- **TASK OBJECTIVE**
List each different expression enclosed in double dollar signs in the thread about the definition of coprime in a ring. Give every expression once, without the dollar signs, in order of first appearance.

- **PASSAGE FOR REVIEW**
>>>

# Definition of coprime in a ring

If $R$ is a unique factorisation domain, what is meant by two elements $x,y\in R$ being coprime? We decompose them as $x=up_1\dots p_n$ and $y=u'q_1\dots q_r$, such taht these $p_i,q_j$ are prime elements. Does $x,y$ being coprime mean that $p_i\ne q_j$ for each $i,j$?

• I would think it means that if $a\in R$ such that $a\mid x$ and $a\mid y$, then $a$ is a unit. But I don't have a book with a definition with me at the moment, so I can't confirm. – Arthur Mar 7 '18 at 9:32

## 1 Answer

One definition for a PID is that $$a$$ and $$b$$ are called coprime if $$Ra+Rb=R$$, i.e., they generate coprime ideals. How this is related is explained here:

If coprime elements generate coprime ideals, does it imply for any $a,b\in R$ that $\langle a\rangle+\langle b\rangle=\langle \gcd (a,b)\rangle$?

Since $$R$$ is a UFD, it is a gcd-domain, so there exists a gcd for all non-zero elements. Then $$a$$ and $$b$$ are coprime, iff $$gcd(a,b)=1$$.

<<<

- **INFORMATION**
>>>

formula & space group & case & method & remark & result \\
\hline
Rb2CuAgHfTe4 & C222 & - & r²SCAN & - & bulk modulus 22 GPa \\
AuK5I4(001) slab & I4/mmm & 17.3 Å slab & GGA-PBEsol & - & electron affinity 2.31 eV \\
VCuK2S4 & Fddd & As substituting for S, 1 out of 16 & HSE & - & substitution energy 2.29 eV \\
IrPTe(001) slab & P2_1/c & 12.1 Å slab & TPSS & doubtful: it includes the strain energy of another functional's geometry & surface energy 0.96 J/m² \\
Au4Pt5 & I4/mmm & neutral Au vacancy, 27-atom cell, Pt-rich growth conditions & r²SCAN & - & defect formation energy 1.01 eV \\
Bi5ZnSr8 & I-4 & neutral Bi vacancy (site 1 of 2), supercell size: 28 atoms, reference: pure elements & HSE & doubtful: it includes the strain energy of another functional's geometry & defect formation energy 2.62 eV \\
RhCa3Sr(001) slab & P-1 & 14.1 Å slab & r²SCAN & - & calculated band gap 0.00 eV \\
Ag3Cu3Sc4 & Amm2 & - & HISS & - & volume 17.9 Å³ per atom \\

<<<
>>>

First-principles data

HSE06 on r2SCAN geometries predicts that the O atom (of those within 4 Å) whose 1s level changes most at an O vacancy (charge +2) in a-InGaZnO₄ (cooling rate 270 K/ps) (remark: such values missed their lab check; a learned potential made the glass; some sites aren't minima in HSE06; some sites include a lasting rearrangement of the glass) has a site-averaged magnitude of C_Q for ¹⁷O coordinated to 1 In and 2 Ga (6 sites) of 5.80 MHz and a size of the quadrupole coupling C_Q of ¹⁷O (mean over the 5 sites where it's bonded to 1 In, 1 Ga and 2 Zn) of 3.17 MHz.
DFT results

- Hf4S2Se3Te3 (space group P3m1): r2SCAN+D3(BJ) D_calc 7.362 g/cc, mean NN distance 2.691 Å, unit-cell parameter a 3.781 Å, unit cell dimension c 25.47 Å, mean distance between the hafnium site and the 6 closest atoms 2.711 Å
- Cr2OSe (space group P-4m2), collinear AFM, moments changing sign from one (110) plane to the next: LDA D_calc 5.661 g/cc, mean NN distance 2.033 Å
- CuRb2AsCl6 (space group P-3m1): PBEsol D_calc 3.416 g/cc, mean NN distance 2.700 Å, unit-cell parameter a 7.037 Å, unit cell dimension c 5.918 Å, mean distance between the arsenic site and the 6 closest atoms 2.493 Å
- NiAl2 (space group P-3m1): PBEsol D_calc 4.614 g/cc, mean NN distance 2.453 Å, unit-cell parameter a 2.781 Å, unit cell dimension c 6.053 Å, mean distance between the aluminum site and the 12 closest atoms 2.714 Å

<<<
>>>

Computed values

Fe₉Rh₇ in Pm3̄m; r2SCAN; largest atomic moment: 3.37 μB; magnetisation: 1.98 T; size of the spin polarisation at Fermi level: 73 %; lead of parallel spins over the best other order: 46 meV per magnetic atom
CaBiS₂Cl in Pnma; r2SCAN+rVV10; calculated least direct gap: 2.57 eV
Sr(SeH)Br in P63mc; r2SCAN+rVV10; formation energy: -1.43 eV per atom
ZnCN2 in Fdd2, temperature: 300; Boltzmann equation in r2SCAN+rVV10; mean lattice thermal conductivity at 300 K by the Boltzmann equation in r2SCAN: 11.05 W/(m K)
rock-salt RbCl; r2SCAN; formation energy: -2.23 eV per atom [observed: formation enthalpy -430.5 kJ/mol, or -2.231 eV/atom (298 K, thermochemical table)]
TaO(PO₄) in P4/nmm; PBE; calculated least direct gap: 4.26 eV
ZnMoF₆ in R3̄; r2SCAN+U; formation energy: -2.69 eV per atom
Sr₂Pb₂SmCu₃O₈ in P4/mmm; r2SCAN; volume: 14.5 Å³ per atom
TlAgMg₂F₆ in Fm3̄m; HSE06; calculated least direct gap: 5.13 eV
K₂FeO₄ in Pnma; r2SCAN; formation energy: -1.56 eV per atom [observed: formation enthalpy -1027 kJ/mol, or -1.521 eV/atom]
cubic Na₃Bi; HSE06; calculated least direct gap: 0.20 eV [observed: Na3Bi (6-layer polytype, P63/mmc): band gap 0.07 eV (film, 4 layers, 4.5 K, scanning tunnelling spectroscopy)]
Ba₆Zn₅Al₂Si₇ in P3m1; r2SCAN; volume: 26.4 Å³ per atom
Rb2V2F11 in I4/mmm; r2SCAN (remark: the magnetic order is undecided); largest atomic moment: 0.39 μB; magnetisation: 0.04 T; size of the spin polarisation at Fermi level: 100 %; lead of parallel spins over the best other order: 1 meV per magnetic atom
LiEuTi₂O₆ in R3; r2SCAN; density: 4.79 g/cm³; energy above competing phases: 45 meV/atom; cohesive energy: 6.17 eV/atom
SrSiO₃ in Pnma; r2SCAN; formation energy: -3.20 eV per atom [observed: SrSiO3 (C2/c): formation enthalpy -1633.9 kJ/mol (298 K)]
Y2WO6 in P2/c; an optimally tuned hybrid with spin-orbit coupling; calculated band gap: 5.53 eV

<<<

- **EXERCISE RESPONSE**
- a
- b
- Ra+Rb=R
- R
- gcd(a,b)=1